On April 2, 2011, the airport reopened as Brunswick Executive Airport.
BRUNSWICK NAVAL AIR STATION HISTORY
Naval Air Station Brunswick, Maine, was originally constructed and occupied in March 1943, and was first commissioned on April 15, 1943, to train and form-up Royal Navy Fleet Air Arm pilots to fly squadrons of the Chance Vought F4U Corsair, and of the Grumman TBF Avenger and F6F Hellcat, for the British Naval Command. The 1,487-acre (6 km²) station was built in part on land that was donated by the town of Brunswick. By the early 1940s the town was using most of this land to operate a small municipal airport, which would become the core of the air station.
The air station was deactivated in October 1946, the land was reverted to caretaker status, and the land and buildings leased jointly to the University of Maine and Bowdoin College. When the station’s facilities were no longer required, the University of Maine and Bowdoin College terminated their leases and in 1949, operations at NAS Brunswick were taken over by the Brunswick Flying Service. This commercial deviation was short-lived however, when the Navy selected the station as a potential center for development of “Services to the Fleet”. Plans were soon placed on the drawing boards to make this a thriving operational air station.
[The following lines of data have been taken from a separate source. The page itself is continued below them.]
Predictions of a model fitted to DFT (not simulated directly).

compound & method & remark & n-SBH [eV] \\
\hline
Ag(110)/Sr$_3$V$_2$O$_8$(01-15) & ML-r2SCAN+rVV10 with HSE06 band edges & this method failed a lab check & 1.08 \\
VH$_2$(110)/NaCl(100) & ML-r2SCAN+rVV10 with HSE06 band edges & this method failed a lab check & 1.99 \\
I4/mmm In(001) on P63/mmc BN(0001), fit 2 & ML-r2SCAN+rVV10 with HSE06 band edges & this method failed a lab check & 2.49 \\
LaMg$_3$(100)/Sb$_2$TeSe$_2$(0001) & ML-r2SCAN+rVV10 with HSE06 band edges & this method failed a lab check & -0.12 \\
P4/mmm BaNb4O6(001) on P41212 TeO2(101) & ML-r2SCAN+rVV10 with HSE06 band edges & this method failed a lab check & 1.03 \\
MoN(10-10)/NdSe$_2$(100) & ML-r2SCAN+rVV10 with HSE06 band edges & this method failed a lab check; 4f levels left out & -0.17 \\
TaB(010)/SiGe(110) & ML-r2SCAN+rVV10 with HSE06 band edges & this method failed a lab check & 0.82 \\
Pm-3m Ti3InN(100) on C2/m BiSe2(100) & ML-r2SCAN+rVV10 with HSE06 band edges & this method failed a lab check & 0.44 \\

At the end of the Cold War in 1991, many maritime patrol squadrons were reduced or relocated. Combat Wing Five disestablished Patrol Squadron 44 in May 1991, Patrol Squadron 23 in December 1994, and Patrol Squadron 11 in August 1997.
During the mid-1990s with the breakup and subsequent conflict in the former Republic of Yugoslavia, Patrol Squadrons 8, 10, 11, 26 from NAS Brunswick were called upon to fly countless sorties in the Adriatic Sea in support of Operation Sharp Guard. Of specific note, Patrol Squadron 10 was the first VP squadron to conduct offensive missile attacks since Vietnam in the 1970s. In 1994, 10,138 enlisted, officers, civilian employees, and family members called NAS Brunswick home.
BRUNSWICK NAVAL AIR STATION LOCATION
BRUNSWICK NAVAL AIR STATION FACTS
ICAO/IATA: KNHZ/NHZ
Lat: 43°53′32″N
Long: 069°56′19″W
Elevation: 75 ft.
Runway length available: 01R/19L 8000×200 ft. :: 01L/19R 8000×200 ft. :: 09/27 6000×100 ft.